A mountain climber stands at the top of a 70.0m cliff hanging over an ocean. The climber throws thwo stones vertically 1.5s apart and observes that they cause a single splash when they hit the water. The first stone has an initial velociy of +2.0m/s
How long after the reliease of the first stone will the two stones hit the water?
What is the initial velocityt of the second stone?

I have no idea how to do this! Please help

Let initial velocity be u.

s = ut + 1/2 ft^2 (f = acceleration) (Equation A)
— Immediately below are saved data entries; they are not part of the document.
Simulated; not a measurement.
{"formula": "K2SbCl5", "space_group": "P2_1/c", "property": "electric field gradients and quadrupole couplings", "method": {"name": "r²SCAN+rVV10", "program": "dft", "known_error": "In our tests on 74 crystals, 83 quadrupole couplings of various elements lay typically 10% from the measured ones, and within 25% four times in five, though small ones can be far off."}, "notes": ["The gradients are for atoms at rest. Vzz is the tensor's principal value of largest size. A coupling is the size of eQVzz/h, for the isotope's tabulated quadrupole moment Q (Stone, IAEA, INDC(NDS)-0833, 2021). A site's number counts its element's sites in the structure's order.", "Spin–orbit coupling is left out, which can move the gradients at and beside Sb. In our tests it moved some heavy elements' by next to nothing, and Bi's in Bi₂Se₃ by over half.", "The remaining notes are on the crystal's structure and ground state.", "The gap of a halide in r²SCAN+rVV10 is typically 25 to 35% too narrow, by our tests."], "structure": {"cell": {"a": 8.833, "b": 12.242, "c": 8.819, "beta": 110.81}, "sites": [["K", "4e", 0.1223, 0.1267, 0.1565], ["K", "4e", 0.3163, 0.6738, 0.9107], ["Sb", "4e", 0.3177, 0.0074, 0.7998], ["Cl", "4e", 0.0791, 0.1387, 0.7877], ["Cl", "4e", 0.1116, 0.6181, 0.1417], ["Cl", "4e", 0.2594, 0.5953, 0.5525], ["Cl", "4e", 0.3288, 0.0769, 0.5326], ["Cl", "4e", 0.4855, 0.1547, 0.2017]], "relaxed_in": "r²SCAN+rVV10", "starting_structure": "a calculated one from the Materials Project"}, "values": {"sites": {"K1": {"Vzz_1e21_V_per_m2": 1.28, "asymmetry": 0.78, "isotope": "39K", "quadrupole_coupling_size_MHz": 1.86, "highest_NQR_line_MHz": 1.02}, "K2": {"Vzz_1e21_V_per_m2": -0.57, "asymmetry": 0.64, "isotope": "39K", "quadrupole_coupling_size_MHz": 0.838, "highest_NQR_line_MHz": 0.447}, "Sb": {"Vzz_1e21_V_per_m2": -14.9, "asymmetry": 0.12, "isotope": "121Sb", "quadrupole_coupling_size_MHz": 196, "highest_NQR_line_MHz": 58.5}, "Cl1": {"Vzz_1e21_V_per_m2": 11.2, "asymmetry": 0.19, "Vzz_axis": "towards a neighbouring Sb", "isotope": "35Cl", "quadrupole_coupling_size_MHz": 22.1, "highest_NQR_line_MHz": 11.1}, "Cl2": {"Vzz_1e21_V_per_m2": 20.7, "asymmetry": 0.1, "Vzz_axis": "towards a neighbouring Sb", "isotope": "35Cl", "quadrupole_coupling_size_MHz": 40.9, "highest_NQR_line_MHz": 20.5}, "Cl3": {"Vzz_1e21_V_per_m2": 7.92, "asymmetry": 0.17, "Vzz_axis": "towards a neighbouring Sb", "isotope": "35Cl", "quadrupole_coupling_size_MHz": 15.6, "highest_NQR_line_MHz": 7.86}, "Cl4": {"Vzz_1e21_V_per_m2": 14.2, "asymmetry": 0.08, "Vzz_axis": "towards a neighbouring Sb", "isotope": "35Cl", "quadrupole_coupling_size_MHz": 28.1, "highest_NQR_line_MHz": 14.1}, "Cl5": {"Vzz_1e21_V_per_m2": 10.9, "asymmetry": 0.17, "Vzz_axis": "towards a neighbouring Sb", "isotope": "35Cl", "quadrupole_coupling_size_MHz": 21.6, "highest_NQR_line_MHz": 10.8}}}, "ground_state": {"method": "r²SCAN+rVV10", "program": "dft", "energy_above_hull_meV_per_atom": 0, "magnetic_order": "none"}, "notes_on_the_results": {"notes": ["By Löwdin's projections, Cl1's p orbital along the axis of Vzz holds 1.70 electrons, and the two across it 1.94 each on average; Cl2's p orbital along the axis of Vzz holds 1.55 electrons, and the two across it 1.94 each on average; Cl4's p orbital along the axis of Vzz holds 1.66 electrons, and the two across it 1.94 each on average. These counts move charge from anions to cations, so they compare only between sites with like neighbours, and to about 0.03 electron. In our tests such counts followed large changes of a gradient, but not always those of about 10%."]}, "run_times": {"this_property": ["r²SCAN+rVV10 single point with electric field gradients (32 atoms, 48 k-points): 28 s on 16 vCPUs (AMD EPYC).", "r²SCAN+rVV10 single point (32 atoms, 48 k-points): 36 s on 16 vCPUs (AMD EPYC).", "Together these used 17 vCPU-minutes."]}}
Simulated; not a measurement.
{"formula": "PtAu4", "space_group": "I4/m", "property": "orbital make-up of the electronic states", "method": {"name": "r²SCAN, with Löwdin's projections of the states", "program": "our DFT code", "known_error": "In our tests on 61 crystals, our DFT code and VASP agreed within 0.05 eV on a centre and 1 point on a share nine times in ten, but another choice of orbitals often changes a share by 10 to 60% of itself, and typically moves a centre by 0.1 eV, or by 0.3 for an early metal's d and 0.7 for a metal's p."}, "notes": ["Our DFT code projects the states on free atoms' orbitals, made orthogonal by Löwdin's method, and our own script averages over energy, so counts and shares are approximate.", "A shell's centre is the mean energy of the middle 80% of its filled states, over all its element's atoms, and its marks are the means around their 10% and 90% points. Its count includes its share of the bonds, so a formally empty shell has one too.", "Energies are from the Fermi level, and states are counted down to −12 eV. A shell may have gaps between its marks, so its centre is a mean and needn't be a level. Weight in a distant band can pull a mark far out, and the centre too.", "Densities of states are of both spins, and are converged to about 5%, except beside narrow peaks and in dips. Those at the Fermi level are averaged over about 0.1 eV, so beside a steep edge they take in its tail.", "These states are calculated without spin–orbit coupling, which would split Au 5d and Pt 5d."], "caution": "Some of these results are doubtful; see the notes after them.", "structure": {"cell": {"a": 6.437, "c": 4.104}, "sites": [["Pt", "2a", 0, 0, 0], ["Au", "8h", 0.2018, 0.3988, 0]], "relaxed_in": "r²SCAN", "starting_structure": "a calculated one from the Alexandria database"}, "values": {"filled_shells": {"Pt 5d": {"electrons_per_atom": 9.3, "centre_eV": -2.37, "lower_mark_eV": -5.5, "upper_mark_eV": -0.8}, "Au 5d": {"electrons_per_atom": 9.7, "centre_eV": -4.27, "lower_mark_eV": -6.3, "upper_mark_eV": -1.9}}, "states_at_the_fermi_level_per_eV_per_atom": 0.3, "mean_states_per_eV_per_atom_in_ranges_from_the_fermi_level": {"−1.5 to 0 eV": 0.87, "−0.3 to 0 eV": 0.32, "0 to 0.3 eV": 0.3, "0 to 1.5 eV": 0.29}, "shares_at_the_fermi_level_percent": {"Pt 5d": 27, "Au 5d": 26, "the rest": 48}, "states_at_the_fermi_level_per_eV_per_atom_of_its_element": {"Pt 5d": 0.41, "Au 5d": 0.098}}, "ground_state": {"method": "r²SCAN", "program": "our DFT code", "energy_above_hull_meV_per_atom": 22, "magnetic_order": "none"}, "notes_on_the_results": {"notes": ["Within 1.5 eV of the Fermi level the density of states, per eV and atom and averaged over about 0.1 eV, is highest (1.74) at −1.20 eV. Within 1.5 eV of the Fermi level it is lowest (0.28) at +0.65 eV.", "The rest of the states lies in shells that aren't named, such as most elements' outer s, or in no orbital, as between the atoms. At the Fermi level it is so large that the named shells are a poor description. Most metals' empty p shells aren't projected on, so their neighbours' counts and shares take in part of that weight."]}, "run_times": {"this_property": ["Our DFT code, r²SCAN single point with density of states (5 atoms, 10×10×10 k-mesh, 19×19×19 k-mesh for the density of states): 14 s on 16 vCPUs (AMD EPYC)."]}}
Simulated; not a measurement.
{"formula": "Cs3AgSe2", "space_group": "R-3c", "property": "Bader charges", "method": {"name": "r²SCAN+rVV10, with Bader's analysis of the density", "program": "our DFT code", "known_error": "In our tests on over 100 crystals, our DFT code's and VASP's mean charges of an element differed by 0.01 e in the median, and by about 0.3 e at most, in perchlorates, where our DFT code's match a calculation with all the electrons."}, "notes": ["A Bader charge is not an oxidation state: in a salt it's usually smaller, and in an alloy it also counts how the atoms share the space.", "Our own script averages the atoms' charges, and gives any maximum of the density on a bond between two like atoms of a non-metal or metalloid to those atoms.", "The remaining notes are on the crystal's structure and ground state.", "r²SCAN+rVV10 puts Cu's and Ag's filled d levels too high, so such a compound's gap is typically 0.6 to 1.1 eV too narrow, and can close."], "structure": {"cell": {"a": 9.68, "c": 19.349}, "sites": [["Cs", "18e", 0.2811, 0, 0.25], ["Ag", "6b", 0, 0, 0], ["Se", "12c", 0, 0, 0.1266]], "relaxed_in": "r²SCAN+rVV10", "starting_structure": "a calculated one, made by putting other elements into a structure from the Materials Project or the Crystallography Open Database and relaxing it with the learned potential PET-OMat"}, "values": {"mean_charges_e": {"Cs": 0.76, "Ag": 0.0, "Se": -1.15}, "mean_basin_volumes_Å3": {"Cs": 42.5, "Ag": 33.9, "Se": 45.6}}, "ground_state": {"method": "r²SCAN+rVV10", "program": "our DFT code", "energy_above_hull_meV_per_atom": 0, "magnetic_order": "none"}, "notes_on_the_results": {"notes": ["The basins leave out 4% of the cell, where the density is under 0.001 electrons per bohr³."]}, "run_times": {"this_property": ["Our DFT code, r²SCAN+rVV10 single point with Bader charges (12 atoms, 80 k-points): 64 s on 4 vCPUs (Intel Xeon)."]}}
0.9295], ["O", 0.8232, 0.6315, 0.9669], ["O", 0.357, 0.6916, 0.6443], ["La", 0.1651, 0.1455, 0.9287], ["O", 0.17, 0.6826, 0.9073], ["N", 0.6299, 0.1016, 0.9092], ["N", 0.0275, 0.88, 0.9019], ["O", 0.1661, 0.171, 0.8717], ["O", 0.1672, 0.7967, 0.8581], ["O", 0.3601, 0.361, 0.8165], ["Zr", 0.3605, 0.3631, 0.6694], ["O", 0.8179, 0.6248, 0.9129], ["Zr", 0.3668, 0.3262, 0.7352], ["Zr", 0.8702, 0.9437, 0.8092], ["O", 0.6184, 0.1728, 0.7871], ["N", 0.497, 0.0086, 0.7042], ["Zr", 0.5469, 0.1865, 0.6774], ["O", 0.1164, 0.9143, 0.7162], ["O", 0.8956, 0.1556, 0.8938], ["N", 0.5813, 0.8332, 0.8957], ["O", 0.559, 0.5739, 0.8485], ["O", 0.7581, 0.2083, 0.8424], ["O", 0.8851, 0.6372, 0.8509], ["La", 0.3505, 0.7136, 0.8694], ["O", 0.3676, 0.1501, 0.7521], ["O", 0.6524, 0.8831, 0.6475], ["Zr", 0.8507, 0.213, 0.7985], ["O", 0.5273, 0.4871, 0.9093], ["Zr", 0.9115, 0.8134, 0.9442], ["La", 0.8576, 0.4953, 0.6777], ["N", 0.4541, 0.957, 0.9572], ["Zr", 0.3977, 0.6508, 0.7275], ["La", 0.6883, 0.0307, 0.7361], ["Zr", 0.0009, 0.6808, 0.8886], ["La", 0.2337, 0.1183, 0.7969], ["Zr", 0.5404, 0.8185, 0.8014], ["O", 0.1974, 0.3431, 0.9567], ["O", 0.1641, 0.1618, 0.696], ["La", 0.4146, 0.3464, 0.8679], ["O", 0.7093, 0.2774, 0.7076], ["N", 0.5166, 0.4643, 0.763], ["La", 0.1619, 0.9697, 0.6684], ["O", 0.0576, 0.9416, 0.8295], ["O", 0.8443, 0.6665, 0.6479], ["Zr", 0.5816, 0.509, 0.8081], ["O", 0.4706, 0.3017, 0.6995], ["O", 0.0224, 0.3935, 0.6959], ["N", 0.9592, 0.8988, 0.7705], ["N", 0.65, 0.3135, 0.954], ["Zr", 0.5487, 0.1452, 0.827], ["O", 0.3407, 0.1107, 0.901], ["O", 0.788, 0.5568, 0.788], ["Zr", 0.6562, 0.4949, 0.942], ["Zr", 0.7848, 0.7028, 0.761], ["Zr", 0.1777, 0.9917, 0.8681], ["La", 0.2228, 0.4513, 0.7988], ["Zr", 0.8259, 0.4307, 0.8444], ["O", 0.4656, 0.0034, 0.6464], ["Zr", 0.3583,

In case of the first stone, the above is:

70 = 2t +1/2 g t^2 (g = 9.81) Eqauation C

Find value of t from above.

t =3.57

For the second stone, time = t - 1.5 =2.07

From equation A

70 = u 2.07 + 1/2 g 2.07^2

u = 24 (Approx)

ANSWER:

Initial velocity of second stone = 24
Time = 3.57

Set up a table for both of the stones. (This table works for any free-fall problem by the way)

stone 1:
y(initial)= 70 m (since it starts at the top of the cliff)
y(final)= 0 m (since it ends at the bottom of the cliff)
v(initial)= +2 m/s (Since it is a + velocity it means it was thrown upward)
v(final)=?
a= -9.8 m/s^2 (this is always true near the Earth's surface and the object is in free-fall)
t= t1 (some unknown time, but I will label it t1)

stone 2:
y(initial)= 70 m (since it starts at the top of the cliff)
y(final)= 0 m (since it ends at the bottom of the cliff)
v(initial)=?
v(final)=?
a= -9.8 m/s^2 (this is always true near the Earth's surface and the object is in free-fall)
t= t1-1.5s (since stone 1 is thrown first, and both stones hit the water at the same time, then the second stone must be in the air 1.5s less than the first stone.)


Now for each stone you can use your kinematic equations to solve for your unknown stuff. You should be able to solve for all the stuff for stone 1 first, then move on to stone 2

These tables are a good way to organize the information given to you.